[Directions for this task]: According to the discussion of photon mass and light pressure, what would a massless mirrored box with a photon bouncing around inside it weigh if it were put on a scale?
=== Extract to read ===
Shouldn't this article give an explanation as to the assumed contradiction that light cannot exert pressure because photons have zero mass? —Preceding unsigned comment added by 213.84.241.121 (talk) 11:44, 3 February 2010 (UTC)

There is no contradiction. While photons have no mass, they most certainly posses momentum, given by p=hν/c. Oz1sej (talk) 08:31, 8 June 2010 (UTC)
Its not that photons have zero mass, its that mass is not a parameter used to describe a photon. If you absolutely insist on assigning a mass to a photon by using the equation p=mv then p=hν/c and the mass of a photon is hν/c^2, a function of frequency. If you want to use E=mc^2 then again, its hν/c^2. But this is not its rest mass. A photon has no rest mass, it cannot ever be at rest, since it travels at the speed of light, which is constant. The idea that the rest mass is mo=m*Sqrt[1-v^2/c^2] and v=c gives a rest mass of zero is pointless. PAR (talk) 03:28, 10 June 2010 (UTC)
Gamma factor of speed of light is infinite. Mass equivalent hν/c^2 of photon divided by infinity is zero. Zero multiplied by infinity is undefined quantity. It can be defined only by additional functional relations and calculated using limits. Mass equivalent of photon is physically inconsistent and it is only mathematical game. Photon phenomenon cannot be understood as particle phenomenon. However, moving entity enclosed in finite volume can be interpreted as particle, if we can interpret a pulse as particle. However, it is more convenient not to interpret a pulse or packet of radiation as particle. Physical particles emit field. Photon does not emit field. Emitors of field have inertial mass. Nonemitors of field does not have inertial mass. Nonemitors of field cannot be detected, because they do not exert influence. Nonemitors of field can exist only as packets of radiation, if we interpret a packet of radiation as particle. However, effective physical action of packets of radiation is basically different from effective physical action of field emitors. Effective physical action is the only way how to determine and classify properties of physical entities. Effective physical action depends on the system beeing affected. Softvision (talk) 10:58, 22 January 2011 (UTC)
This is not correct. If we could have a massless mirrored box with a photon bouncing around inside of it and we put it on a scale, it would weigh g(hν/c^2) where g is the acceleration due to gravity. That box would "emit" a gravitational field. To be more realistic, if we have a black body cavity at temperature T, and weigh it, its weight will be due to the mass of the cavity material at that temperature, plus the "effective weight" of the photons contained inside of it, and its gravitational field will be proportional to that mass. PAR (talk) 14:18, 22 January 2011 (UTC)
=== Excerpted data ===
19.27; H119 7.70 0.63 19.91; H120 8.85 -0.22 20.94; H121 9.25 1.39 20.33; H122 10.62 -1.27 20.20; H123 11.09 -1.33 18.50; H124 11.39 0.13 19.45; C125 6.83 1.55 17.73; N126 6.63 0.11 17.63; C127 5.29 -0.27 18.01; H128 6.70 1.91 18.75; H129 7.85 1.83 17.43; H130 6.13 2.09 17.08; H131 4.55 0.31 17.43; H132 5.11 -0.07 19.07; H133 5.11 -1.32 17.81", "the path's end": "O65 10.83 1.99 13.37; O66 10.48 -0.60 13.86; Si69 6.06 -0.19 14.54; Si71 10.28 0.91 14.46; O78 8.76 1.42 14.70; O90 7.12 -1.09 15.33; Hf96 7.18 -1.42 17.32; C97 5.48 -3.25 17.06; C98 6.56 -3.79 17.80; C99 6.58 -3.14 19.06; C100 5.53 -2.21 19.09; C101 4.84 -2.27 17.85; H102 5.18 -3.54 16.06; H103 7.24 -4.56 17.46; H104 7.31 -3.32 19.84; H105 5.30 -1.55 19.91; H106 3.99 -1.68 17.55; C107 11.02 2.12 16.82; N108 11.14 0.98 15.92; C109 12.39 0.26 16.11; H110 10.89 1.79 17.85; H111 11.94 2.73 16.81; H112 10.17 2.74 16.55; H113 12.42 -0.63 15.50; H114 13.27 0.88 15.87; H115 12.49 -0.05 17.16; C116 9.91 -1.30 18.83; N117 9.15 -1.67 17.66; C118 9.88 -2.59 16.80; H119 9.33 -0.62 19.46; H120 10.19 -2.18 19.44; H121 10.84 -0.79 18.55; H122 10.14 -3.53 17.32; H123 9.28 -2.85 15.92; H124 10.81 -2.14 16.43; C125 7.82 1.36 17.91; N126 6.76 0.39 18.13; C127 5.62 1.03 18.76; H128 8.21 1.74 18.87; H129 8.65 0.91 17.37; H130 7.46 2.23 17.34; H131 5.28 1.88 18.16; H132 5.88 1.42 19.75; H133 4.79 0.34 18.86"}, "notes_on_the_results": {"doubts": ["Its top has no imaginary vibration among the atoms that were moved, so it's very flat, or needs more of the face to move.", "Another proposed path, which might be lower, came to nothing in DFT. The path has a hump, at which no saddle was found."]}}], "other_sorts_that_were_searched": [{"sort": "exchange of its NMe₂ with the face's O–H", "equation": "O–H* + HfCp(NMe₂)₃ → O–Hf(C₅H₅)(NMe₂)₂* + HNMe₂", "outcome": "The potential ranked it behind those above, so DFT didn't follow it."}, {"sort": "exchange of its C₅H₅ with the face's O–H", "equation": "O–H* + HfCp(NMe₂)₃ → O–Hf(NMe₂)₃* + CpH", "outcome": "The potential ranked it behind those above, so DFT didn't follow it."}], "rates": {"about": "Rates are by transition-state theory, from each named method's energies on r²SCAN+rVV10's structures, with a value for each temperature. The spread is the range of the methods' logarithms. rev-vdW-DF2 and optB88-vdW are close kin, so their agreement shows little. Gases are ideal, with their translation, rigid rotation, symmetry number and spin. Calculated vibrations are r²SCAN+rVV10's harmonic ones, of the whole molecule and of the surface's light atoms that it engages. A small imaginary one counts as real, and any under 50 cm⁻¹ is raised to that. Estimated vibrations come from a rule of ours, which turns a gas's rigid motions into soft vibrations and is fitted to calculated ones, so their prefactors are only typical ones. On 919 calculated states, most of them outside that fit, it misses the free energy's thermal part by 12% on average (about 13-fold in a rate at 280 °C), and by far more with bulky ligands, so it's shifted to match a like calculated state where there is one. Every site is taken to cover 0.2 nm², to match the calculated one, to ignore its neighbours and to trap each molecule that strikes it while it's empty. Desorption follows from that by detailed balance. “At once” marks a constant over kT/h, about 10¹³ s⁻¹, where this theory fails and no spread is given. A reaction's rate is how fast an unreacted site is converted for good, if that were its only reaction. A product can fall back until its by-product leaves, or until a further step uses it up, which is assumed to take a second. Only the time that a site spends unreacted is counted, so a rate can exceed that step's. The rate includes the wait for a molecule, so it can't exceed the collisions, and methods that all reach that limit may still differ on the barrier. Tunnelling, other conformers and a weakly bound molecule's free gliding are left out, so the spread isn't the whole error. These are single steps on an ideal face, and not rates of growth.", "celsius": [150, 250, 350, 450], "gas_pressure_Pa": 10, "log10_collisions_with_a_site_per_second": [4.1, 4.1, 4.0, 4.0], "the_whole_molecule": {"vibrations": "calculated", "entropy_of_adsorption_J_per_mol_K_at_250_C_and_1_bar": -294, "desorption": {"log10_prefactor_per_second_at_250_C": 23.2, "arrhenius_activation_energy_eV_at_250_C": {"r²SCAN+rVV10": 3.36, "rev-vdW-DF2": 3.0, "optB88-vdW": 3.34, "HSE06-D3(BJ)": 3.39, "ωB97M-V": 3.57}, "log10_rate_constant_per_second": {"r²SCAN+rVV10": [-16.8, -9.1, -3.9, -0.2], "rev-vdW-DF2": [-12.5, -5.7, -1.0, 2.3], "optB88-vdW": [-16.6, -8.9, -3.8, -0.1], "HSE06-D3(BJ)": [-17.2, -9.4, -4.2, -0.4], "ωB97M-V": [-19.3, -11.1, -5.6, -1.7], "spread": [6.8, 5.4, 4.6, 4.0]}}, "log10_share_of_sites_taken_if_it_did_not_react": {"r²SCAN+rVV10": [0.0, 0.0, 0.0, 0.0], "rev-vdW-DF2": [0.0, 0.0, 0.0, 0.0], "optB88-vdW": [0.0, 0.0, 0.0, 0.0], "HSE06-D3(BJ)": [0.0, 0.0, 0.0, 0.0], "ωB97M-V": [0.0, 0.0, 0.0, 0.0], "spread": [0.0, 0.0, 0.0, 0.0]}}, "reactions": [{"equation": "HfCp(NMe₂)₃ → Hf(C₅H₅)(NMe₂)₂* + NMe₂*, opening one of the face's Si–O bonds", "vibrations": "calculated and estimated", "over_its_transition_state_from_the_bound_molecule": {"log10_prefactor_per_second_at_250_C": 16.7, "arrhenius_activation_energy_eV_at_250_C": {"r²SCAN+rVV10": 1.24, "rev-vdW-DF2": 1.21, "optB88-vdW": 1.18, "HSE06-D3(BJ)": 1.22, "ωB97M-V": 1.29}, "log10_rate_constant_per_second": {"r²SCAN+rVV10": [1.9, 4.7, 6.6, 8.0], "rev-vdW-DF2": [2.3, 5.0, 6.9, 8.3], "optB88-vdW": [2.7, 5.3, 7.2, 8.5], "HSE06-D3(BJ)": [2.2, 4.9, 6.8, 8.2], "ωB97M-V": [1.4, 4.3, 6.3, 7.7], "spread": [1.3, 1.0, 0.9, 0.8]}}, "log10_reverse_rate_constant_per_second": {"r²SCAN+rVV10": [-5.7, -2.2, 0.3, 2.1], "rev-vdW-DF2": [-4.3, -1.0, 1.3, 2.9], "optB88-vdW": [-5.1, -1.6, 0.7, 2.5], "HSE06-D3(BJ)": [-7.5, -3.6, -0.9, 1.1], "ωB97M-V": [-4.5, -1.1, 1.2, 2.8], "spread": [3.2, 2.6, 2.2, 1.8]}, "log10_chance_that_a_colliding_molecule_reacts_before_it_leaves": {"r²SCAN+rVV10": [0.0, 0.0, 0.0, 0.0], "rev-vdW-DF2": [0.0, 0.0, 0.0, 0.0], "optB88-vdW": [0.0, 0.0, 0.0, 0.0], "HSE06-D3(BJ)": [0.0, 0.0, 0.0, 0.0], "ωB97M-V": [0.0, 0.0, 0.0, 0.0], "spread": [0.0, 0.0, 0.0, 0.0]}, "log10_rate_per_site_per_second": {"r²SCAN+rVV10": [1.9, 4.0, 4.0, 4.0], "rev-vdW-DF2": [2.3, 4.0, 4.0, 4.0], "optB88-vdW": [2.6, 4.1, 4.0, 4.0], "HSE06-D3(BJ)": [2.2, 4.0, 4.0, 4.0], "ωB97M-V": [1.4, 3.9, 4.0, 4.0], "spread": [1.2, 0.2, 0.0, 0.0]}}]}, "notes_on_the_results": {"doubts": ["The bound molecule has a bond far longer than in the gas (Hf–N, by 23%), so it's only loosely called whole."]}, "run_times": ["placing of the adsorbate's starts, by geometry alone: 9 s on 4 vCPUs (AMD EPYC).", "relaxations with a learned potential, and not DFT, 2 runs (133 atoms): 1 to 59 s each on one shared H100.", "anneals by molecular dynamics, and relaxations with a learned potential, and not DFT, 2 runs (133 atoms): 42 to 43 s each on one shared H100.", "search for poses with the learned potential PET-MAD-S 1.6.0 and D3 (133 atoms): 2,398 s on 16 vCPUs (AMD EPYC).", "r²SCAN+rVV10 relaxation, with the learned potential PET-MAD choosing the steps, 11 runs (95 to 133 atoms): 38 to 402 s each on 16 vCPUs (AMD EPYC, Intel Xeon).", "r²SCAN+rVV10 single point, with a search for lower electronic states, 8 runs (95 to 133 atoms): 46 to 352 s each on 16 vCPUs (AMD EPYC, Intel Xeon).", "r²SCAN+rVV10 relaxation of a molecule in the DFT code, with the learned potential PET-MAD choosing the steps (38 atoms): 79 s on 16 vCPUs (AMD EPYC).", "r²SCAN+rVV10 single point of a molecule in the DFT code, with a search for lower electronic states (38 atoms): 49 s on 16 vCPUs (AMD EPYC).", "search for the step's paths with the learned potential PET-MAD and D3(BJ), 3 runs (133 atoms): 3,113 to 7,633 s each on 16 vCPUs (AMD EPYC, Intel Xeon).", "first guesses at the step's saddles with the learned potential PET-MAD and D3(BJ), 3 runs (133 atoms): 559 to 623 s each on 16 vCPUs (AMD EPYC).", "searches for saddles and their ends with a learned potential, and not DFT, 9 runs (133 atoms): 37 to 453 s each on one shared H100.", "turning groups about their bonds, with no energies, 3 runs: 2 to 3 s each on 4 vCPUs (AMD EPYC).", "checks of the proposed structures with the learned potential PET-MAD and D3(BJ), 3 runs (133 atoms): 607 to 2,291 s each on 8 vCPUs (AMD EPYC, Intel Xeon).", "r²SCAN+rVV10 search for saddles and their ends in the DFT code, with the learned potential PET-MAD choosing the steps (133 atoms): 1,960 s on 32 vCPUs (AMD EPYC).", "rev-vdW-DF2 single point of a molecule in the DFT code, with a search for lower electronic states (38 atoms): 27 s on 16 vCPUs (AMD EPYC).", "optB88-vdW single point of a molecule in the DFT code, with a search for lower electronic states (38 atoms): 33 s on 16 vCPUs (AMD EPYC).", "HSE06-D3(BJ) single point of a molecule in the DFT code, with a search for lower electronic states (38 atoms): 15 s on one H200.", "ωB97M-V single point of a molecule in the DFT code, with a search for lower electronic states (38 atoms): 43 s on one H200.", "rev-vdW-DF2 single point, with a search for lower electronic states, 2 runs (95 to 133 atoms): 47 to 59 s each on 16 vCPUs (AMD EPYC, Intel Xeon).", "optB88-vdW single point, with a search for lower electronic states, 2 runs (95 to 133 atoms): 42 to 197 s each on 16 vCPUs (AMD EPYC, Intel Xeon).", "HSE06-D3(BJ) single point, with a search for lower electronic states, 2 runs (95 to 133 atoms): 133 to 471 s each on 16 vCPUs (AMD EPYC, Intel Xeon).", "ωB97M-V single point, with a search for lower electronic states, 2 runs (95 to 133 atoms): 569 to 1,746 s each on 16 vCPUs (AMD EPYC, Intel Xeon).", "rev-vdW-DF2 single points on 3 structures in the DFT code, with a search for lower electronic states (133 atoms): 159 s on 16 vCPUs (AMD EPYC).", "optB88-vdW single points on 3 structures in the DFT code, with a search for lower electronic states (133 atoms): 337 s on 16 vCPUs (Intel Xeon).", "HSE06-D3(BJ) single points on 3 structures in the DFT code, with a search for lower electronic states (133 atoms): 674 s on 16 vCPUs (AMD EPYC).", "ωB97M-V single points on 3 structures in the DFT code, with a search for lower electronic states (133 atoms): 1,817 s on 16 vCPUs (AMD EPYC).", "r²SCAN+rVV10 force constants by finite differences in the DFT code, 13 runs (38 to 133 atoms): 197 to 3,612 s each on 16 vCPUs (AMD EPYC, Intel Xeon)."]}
===
=== Excerpted data ===
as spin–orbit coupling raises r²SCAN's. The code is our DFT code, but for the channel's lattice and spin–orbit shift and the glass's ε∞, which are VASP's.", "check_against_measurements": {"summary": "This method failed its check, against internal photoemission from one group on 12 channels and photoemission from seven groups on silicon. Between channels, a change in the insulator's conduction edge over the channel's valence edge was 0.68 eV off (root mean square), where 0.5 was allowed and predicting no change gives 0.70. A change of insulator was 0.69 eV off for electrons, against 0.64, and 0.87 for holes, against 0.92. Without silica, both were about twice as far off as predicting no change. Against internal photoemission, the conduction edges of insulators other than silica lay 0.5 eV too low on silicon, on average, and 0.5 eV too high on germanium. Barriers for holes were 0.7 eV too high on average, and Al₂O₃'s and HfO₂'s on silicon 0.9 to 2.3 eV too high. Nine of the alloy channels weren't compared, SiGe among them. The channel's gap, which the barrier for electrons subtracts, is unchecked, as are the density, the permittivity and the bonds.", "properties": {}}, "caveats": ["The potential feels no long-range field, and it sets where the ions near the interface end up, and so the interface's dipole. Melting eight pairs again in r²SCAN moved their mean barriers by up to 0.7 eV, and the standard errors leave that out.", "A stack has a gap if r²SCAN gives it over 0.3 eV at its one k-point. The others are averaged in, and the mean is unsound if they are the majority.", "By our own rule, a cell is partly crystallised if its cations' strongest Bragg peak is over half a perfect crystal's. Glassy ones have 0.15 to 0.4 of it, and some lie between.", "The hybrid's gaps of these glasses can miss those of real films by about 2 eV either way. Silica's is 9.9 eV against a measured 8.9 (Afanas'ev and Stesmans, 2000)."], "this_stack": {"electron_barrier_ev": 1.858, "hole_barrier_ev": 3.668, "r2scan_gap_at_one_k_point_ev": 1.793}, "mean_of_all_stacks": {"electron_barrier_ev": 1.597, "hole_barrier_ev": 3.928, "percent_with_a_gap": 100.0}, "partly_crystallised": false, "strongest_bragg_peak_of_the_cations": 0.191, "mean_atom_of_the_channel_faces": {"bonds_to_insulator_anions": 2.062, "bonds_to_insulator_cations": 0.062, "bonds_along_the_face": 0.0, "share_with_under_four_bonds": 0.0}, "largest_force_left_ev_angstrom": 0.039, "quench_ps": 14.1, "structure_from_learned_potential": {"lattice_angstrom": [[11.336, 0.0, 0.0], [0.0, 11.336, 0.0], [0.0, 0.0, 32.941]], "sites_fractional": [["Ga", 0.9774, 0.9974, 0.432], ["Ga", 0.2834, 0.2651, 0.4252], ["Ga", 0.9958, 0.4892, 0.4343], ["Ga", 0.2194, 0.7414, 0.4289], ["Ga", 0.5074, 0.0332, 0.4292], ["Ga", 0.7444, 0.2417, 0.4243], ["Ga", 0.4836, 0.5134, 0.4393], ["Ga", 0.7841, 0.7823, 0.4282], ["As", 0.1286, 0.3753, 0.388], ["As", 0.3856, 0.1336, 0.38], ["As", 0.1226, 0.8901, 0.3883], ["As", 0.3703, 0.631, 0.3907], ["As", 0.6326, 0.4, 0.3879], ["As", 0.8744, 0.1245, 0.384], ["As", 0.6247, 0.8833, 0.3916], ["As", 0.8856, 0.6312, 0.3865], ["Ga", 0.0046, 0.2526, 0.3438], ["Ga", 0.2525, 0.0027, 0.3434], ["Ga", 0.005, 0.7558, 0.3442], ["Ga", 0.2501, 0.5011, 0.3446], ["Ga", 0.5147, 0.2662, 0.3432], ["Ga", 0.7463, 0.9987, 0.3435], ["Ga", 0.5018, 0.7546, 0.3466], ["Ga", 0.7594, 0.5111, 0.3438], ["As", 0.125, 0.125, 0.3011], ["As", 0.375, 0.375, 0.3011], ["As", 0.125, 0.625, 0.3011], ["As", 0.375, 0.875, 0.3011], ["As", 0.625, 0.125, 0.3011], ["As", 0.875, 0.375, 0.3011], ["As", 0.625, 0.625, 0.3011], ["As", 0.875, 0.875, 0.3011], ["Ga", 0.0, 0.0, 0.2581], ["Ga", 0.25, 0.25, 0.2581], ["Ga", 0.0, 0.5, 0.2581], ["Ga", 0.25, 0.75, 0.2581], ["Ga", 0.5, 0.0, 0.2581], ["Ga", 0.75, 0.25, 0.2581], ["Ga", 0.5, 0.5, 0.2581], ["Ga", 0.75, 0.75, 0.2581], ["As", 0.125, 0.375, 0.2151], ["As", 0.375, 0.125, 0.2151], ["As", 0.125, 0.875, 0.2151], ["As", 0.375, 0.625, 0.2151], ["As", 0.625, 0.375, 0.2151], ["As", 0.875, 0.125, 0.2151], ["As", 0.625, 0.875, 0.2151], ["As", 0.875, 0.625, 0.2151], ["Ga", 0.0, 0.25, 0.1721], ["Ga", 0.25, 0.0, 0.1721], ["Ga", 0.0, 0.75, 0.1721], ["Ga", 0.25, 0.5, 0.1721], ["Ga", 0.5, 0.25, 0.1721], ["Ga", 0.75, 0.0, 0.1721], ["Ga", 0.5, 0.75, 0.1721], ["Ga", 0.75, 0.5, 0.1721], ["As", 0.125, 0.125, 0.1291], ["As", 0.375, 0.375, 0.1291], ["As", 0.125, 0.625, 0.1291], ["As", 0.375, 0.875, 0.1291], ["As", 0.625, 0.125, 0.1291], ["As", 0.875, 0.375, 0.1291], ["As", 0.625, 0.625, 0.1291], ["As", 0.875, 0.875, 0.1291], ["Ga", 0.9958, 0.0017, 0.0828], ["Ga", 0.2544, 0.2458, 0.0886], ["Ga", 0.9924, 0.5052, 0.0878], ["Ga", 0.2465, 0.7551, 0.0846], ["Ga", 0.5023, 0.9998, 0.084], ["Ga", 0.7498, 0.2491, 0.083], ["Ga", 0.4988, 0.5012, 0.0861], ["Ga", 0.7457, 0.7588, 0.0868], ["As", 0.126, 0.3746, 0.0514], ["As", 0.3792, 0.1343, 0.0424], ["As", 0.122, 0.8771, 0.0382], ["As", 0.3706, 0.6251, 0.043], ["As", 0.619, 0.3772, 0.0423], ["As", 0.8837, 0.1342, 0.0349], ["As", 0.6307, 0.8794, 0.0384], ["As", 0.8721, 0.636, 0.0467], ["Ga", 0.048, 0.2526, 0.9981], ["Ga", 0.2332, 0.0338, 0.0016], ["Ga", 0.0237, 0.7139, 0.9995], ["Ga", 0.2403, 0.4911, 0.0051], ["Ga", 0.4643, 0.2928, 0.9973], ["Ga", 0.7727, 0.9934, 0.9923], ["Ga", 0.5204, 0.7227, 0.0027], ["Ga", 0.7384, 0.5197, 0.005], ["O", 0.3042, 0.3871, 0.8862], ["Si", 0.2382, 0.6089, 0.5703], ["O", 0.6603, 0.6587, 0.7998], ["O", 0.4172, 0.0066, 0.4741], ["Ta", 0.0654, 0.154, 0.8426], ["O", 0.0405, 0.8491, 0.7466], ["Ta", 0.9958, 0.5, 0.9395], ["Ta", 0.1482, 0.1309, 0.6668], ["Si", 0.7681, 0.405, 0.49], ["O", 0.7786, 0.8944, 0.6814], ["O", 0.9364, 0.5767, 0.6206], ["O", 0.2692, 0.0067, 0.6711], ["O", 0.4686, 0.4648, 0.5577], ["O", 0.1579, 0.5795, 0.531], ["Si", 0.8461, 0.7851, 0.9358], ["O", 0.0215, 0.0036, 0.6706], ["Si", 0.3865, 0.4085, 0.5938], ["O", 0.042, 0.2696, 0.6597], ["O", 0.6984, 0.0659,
===
[Answer to this exercise]: g(hν/c^2), where g is the acceleration due to gravity.